The South African economy is out of recession at the moment, owing to a gross domestic product (GDP) growth of 2.5% in the second quarter of 2017, StatsSA announced on Tuesday.
“Let’s go straight into the numbers … the GDP quarter-on-quarter [growth rate] is 2.5%. I saw that analysts in the media were betting on 2.3%, so it means they tripped by 0.2 percentage points. Year-on-year [the growth rate] its 1.1%. We should always keep these numbers in mind so that we have a better understanding of changes that occur,” Statistician-General Pali Lehohla said as he addressed a press briefing on the GDP estimates for the second quarter of 2017.
“On the growth rate, historically we were flat at 5.2% in the fourth quarter of 2013. We then had an up and down and, of course, we had two quarters which put us in a technical recession – which we are now out of with this quarter.”
Lehohla attributed the growth to primary industries – agriculture and mining. He said the agriculture, forestry and fishing industry “went almost through the roof” with a growth of 33.6%, while mining witnessed a 3.9% increase.
Increased production of field crops and horticultural products contributed to the rise in agriculture. The sector contributed 0.7 percentage points to the GDP growth.
For the mining sector, increased production was reported for coal, gold and other metal ores, particularly manganese ore and iron ore. The mining and quarrying industry increased by 3.9% and contributed 0.3 of a percentage point to the GDP growth.
Finance, real estate and business services increased by 2.5% and contributed 0.5 of a percentage point to the GDP growth.
In June, Stats SA announced that the South African economy entered a recession for the first time in eight years after showing negative GDP growth for a second consecutive quarter.

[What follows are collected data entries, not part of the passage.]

Calculated properties

formula & system & functional & remark & result \\
\hline
amorphous indium gallium zinc oxide with an atomic ratio of In:Ga:Zn = 1:4:1 & O atom (bonded to 1 In and 2 Ga at 1.85 to 2.14 Å), defect-free, quenched sample 1 & r2SCAN with semicore states & such values missed their lab check; a learned potential made the glass & ¹⁷O quadrupolar coupling constant C_Q 5.82 MHz \\
amorphous indium gallium zinc oxide with an atomic ratio of In:Ga:Zn = 3:1:2 & O atom (bonded to 3 Ga at 1.86 to 1.93 Å), defect-free, quenched sample 3 & LAK on r2SCAN geometries & such values missed their lab check; a learned potential made the glass & ¹⁷O quadrupolar coupling constant C_Q 5.73 MHz \\
amorphous InGaZnO$_4$ with a low mass density of 5.24 g cm⁻³ & O atom (bonded to 1 In, 1 Ga and 1 Zn; 2.78 Å from the defect) at an O vacancy holding one H (charge +1; as H on metal; the missing O was bonded to 1 Ga and 2 Zn; nearest metals Ga at 1.6 Å, Zn at 2.0 Å, Zn at 2.1 Å, Zn at 3.4 Å and Ga at 3.6 Å) & DFT-r2SCAN & such values missed their lab check; a learned potential made the glass & ¹⁷O quadrupolar coupling constant C_Q 5.27 MHz; electric-field-gradient (EFG) asymmetry η 0.38 \\
amorphous indium gallium zinc oxide with an atomic ratio of In:Ga:Zn = 3:1:1 & O atom (neighbours In at 2.03 Å (which has 5 O), In at 2.04 Å (4 O), In at 2.15 Å (6 O); 2.81 Å from the defect) at an O vacancy holding one H (charge -1; as H on metal; the missing O was bonded to 3 In and 1 Ga; nearest metals Ga at 1.7 Å, In at 2.4 Å, In at 2.6 Å, In at 2.9 Å and In at 3.4 Å) & HSE06 on r2SCAN geometries & such values missed their lab check; a learned potential made the glass; it may ionize in a larger cell; metals trap two of the electrons, and in HSE06 such forms are almost never as stable as charge +1; includes a lasting rearrangement of the glass; the sign means little, as η is near 1 & ¹⁷O quadrupolar coupling constant C_Q -3.23 MHz; electric-field-gradient (EFG) asymmetry η 0.98 \\
amorphous indium gallium zinc oxide with an atomic ratio of In:Ga:Zn = 1:3:2 & O atom (bonded to 1 In, 1 Ga and 1 Zn; 2.99 Å from the defect) at an O vacancy (charge 0; the missing O was bonded to 2 In, 1 Ga and 1 Zn; nearest metals In at 1.4 Å, Ga at 1.6 Å, In at 2.5 Å, Zn at 2.6 Å and Ga at 3.7 Å) & LAK on r2SCAN geometries & such values missed their lab check; a learned potential made the glass & ¹⁷O quadrupolar coupling constant C_Q 5.00 MHz \\
amorphous indium gallium zinc oxide with an atomic ratio of In:Ga:Zn = 10:1:1 & O atom (bonded to 4 In; 3.29 Å from the defect) at an O vacancy (charge 0; the missing O was bonded to 4 In; nearest metals In at 1.9 Å, In at 2.1 Å, In at 2.3 Å, In at 2.3 Å and In at 3.4 Å) & HSE06 on r2SCAN geometries & such values missed their lab check; a learned potential made the glass & ¹⁷O quadrupolar coupling constant C_Q -1.63 MHz \\
amorphous indium gallium zinc oxide with an atomic ratio of In:Ga:Zn = 5:1:3 & O atom (bonded to 3 In and 1 Zn; 3.07 Å from the defect) at interstitial H (charge -1; as a hydroxyl; nearest metals In at 2.5 Å, In at 2.6 Å, In at 2.6 Å, In at 2.7 Å and Zn at 3.4 Å) & LAK on r2SCAN geometries & such values missed their lab check; a learned potential made the glass; it may ionize in a larger cell; metals trap two of the electrons, and in HSE06 such forms are almost never as stable as charge +1; includes a lasting rearrangement of the glass & ¹⁷O quadrupolar coupling constant C_Q 1.77 MHz \\
amorphous indium gallium zinc oxide with an atomic ratio of In:Ga:Zn = 1:1:2 & O atom (of a hydroxyl; neighbours Zn at 2.03 Å (which has 4 O), Zn at 2.17 Å (3 O), In at 2.22 Å (6 O); H at 0.971 Å; 0.97 Å from the defect) at interstitial H (charge -1; as a hydroxyl; nearest metals Zn at 2.3 Å, Zn at 2.4 Å, In at 2.5 Å, Zn at 2.8 Å and Zn at 3.1 Å) & HSE06 on r2SCAN geometries & such values missed their lab check; a learned potential made the glass; metals trap two of the electrons, and in HSE06 such forms are almost never as stable as charge +1 & ¹⁷O quadrupolar coupling constant C_Q -5.83 MHz; electric-field-gradient (EFG) asymmetry η 0.44 \\
amorphous indium gallium zinc oxide with an atomic ratio of In:Ga:Zn = 2:1:3 & O atom (bonded to 2 In and 2 Zn; 3.13 Å from the defect) at interstitial H (charge +1; as a hydroxyl; nearest metals Zn at 2.5 Å, Zn at 2.5 Å, In at 2.7 Å, Zn at 2.7 Å and In at 3.0 Å) & DFT-r2SCAN & such values missed their lab check; a learned potential made the glass; the sign means little, as η is near 1 & ¹⁷O quadrupolar coupling constant C_Q 1.16 MHz; electric-field-gradient (EFG) asymmetry η 0.98 \\
amorphous indium-gallium oxide (1:2 In:Ga) & O atom (bonded to 1 In and 2 Ga; 3.78 Å from the defect) at interstitial H (charge -1; as a hydroxyl; nearest metals In at 2.6 Å, In at 2.8 Å, Ga at 2.9 Å, Ga at 3.0 Å and Ga at 3.4 Å) & DFT-r2SCAN & such values missed their lab check; a learned potential made the glass; metals trap two of the electrons, and in HSE06 such forms are almost never as stable as charge +1 & ¹⁷O quadrupolar coupling constant C_Q 3.16 MHz; electric-field-gradient (EFG) asymmetry η 0.14 \\
amorphous In-Ga-Zn oxide (In:Ga:Zn = 1:3:6) & O atom (bonded to 1 Ga and 2 Zn; 3.01 Å from the defect) at an O vacancy (charge +2; the missing O was bonded to 1 Ga and 2 Zn; nearest metals Ga at 1.8 Å, Zn at 2.6 Å, Zn at 3.0 Å, Zn at 3.3 Å and Zn at 3.5 Å) & LAK on r2SCAN geometries & such values missed their lab check; a learned potential made the glass; includes a lasting rearrangement of the glass & ¹⁷O quadrupolar coupling constant C_Q 4.73 MHz \\
amorphous In-Ga oxide (In:Ga = 2:1) & O atom (bonded to 3 In and 1 Ga at 1.93 to 2.45 Å), defect-free, quenched sample 2 & HSE06 on r2SCAN geometries & such values missed their lab check; a learned potential made the glass & ¹⁷O quadrupolar coupling constant C_Q 3.61 MHz \\
amorphous indium gallium zinc oxide with an atomic ratio of In:Ga:Zn = 2:1:1 & O atom (bonded to 2 In and 1 Ga at 1.89 to 2.08 Å), defect-free, quenched sample 6 & HSE06 on r2SCAN geometries & such values missed their lab check; a learned potential made the glass & ¹⁷O quadrupolar coupling constant C_Q 4.27 MHz \\
amorphous indium-gallium oxide (1:5 In:Ga) & O atom (bonded to 1 In and 2 Ga at 1.83 to 2.18 Å), defect-free, quenched sample 1 & HSE06 on r2SCAN geometries & such values missed their lab check; a learned potential made the glass & ¹⁷O quadrupolar coupling constant C_Q 3.94 MHz \\
amorphous indium gallium zinc oxide with an atomic ratio of In:Ga:Zn = 1:2:1 & O atom (bonded to 2 In and 1 Ga; 2.72 Å from the defect) at an O vacancy (charge +2; the missing O was bonded to 1 In and 2 Ga; nearest metals Ga at 2.1 Å, In at 2.4 Å, Ga at 2.5 Å, Ga at 3.2 Å and Ga at 3.4 Å) & DFT-r2SCAN & such values missed their lab check; a learned potential made the glass & ¹⁷O quadrupolar coupling constant C_Q 5.83 MHz; electric-field-gradient (EFG) asymmetry η 0.62 \\
amorphous gallium-zinc oxide (5:1 Ga:Zn) & O atom (bonded to 2 Ga and 1 Zn; 3.06 Å from the defect) at interstitial H (charge -1; as H on metal; nearest metals Ga at 1.5 Å, Ga at 1.8 Å, Ga at 3.0 Å, Ga at 3.1 Å and Ga at 3.2 Å) & DFT-r2SCAN & such values missed their lab check; a learned potential made the glass; usually not the lowest form at this charge & ¹⁷O quadrupolar coupling constant C_Q -4.70 MHz; electric-field-gradient (EFG) asymmetry η 0.62 \\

Growth contracted by 0.7% in the first quarter of 2017, after recording negative growth of 0.3% in the last quarter of 2016. The main contributor to this was the contraction of the trade, catering and accommodation industry by 5.9% over the period. The manufacturing industry contracted by 3.7%.
On Tuesday, Lehohla, however, cautioned that there was still a significant gap between the 1.1% year-on-year growth achieved and the 5.4% targeted annually until 2030 in the ambitious National Development Plan.
“You can see that the gap is quite significant, between the 5.4% and the 1.1% year-on-year. So there is a gap of 4.3%age points between what we intend [to achieve] and we have. This growth is not what planners, and those in positions of decision-making would like to see it be. Although it is not negative, it is not to the extent it was planned for,” said Lehohla.
The outgoing Statistician General said was not sure if the South African economy could grow at the NDP targeted rate of 5.4%.
“We don’t know. These people [decision-makers] sit there and decide that we will grow the economy at this rate. We come and measure if it has grown at that rate.”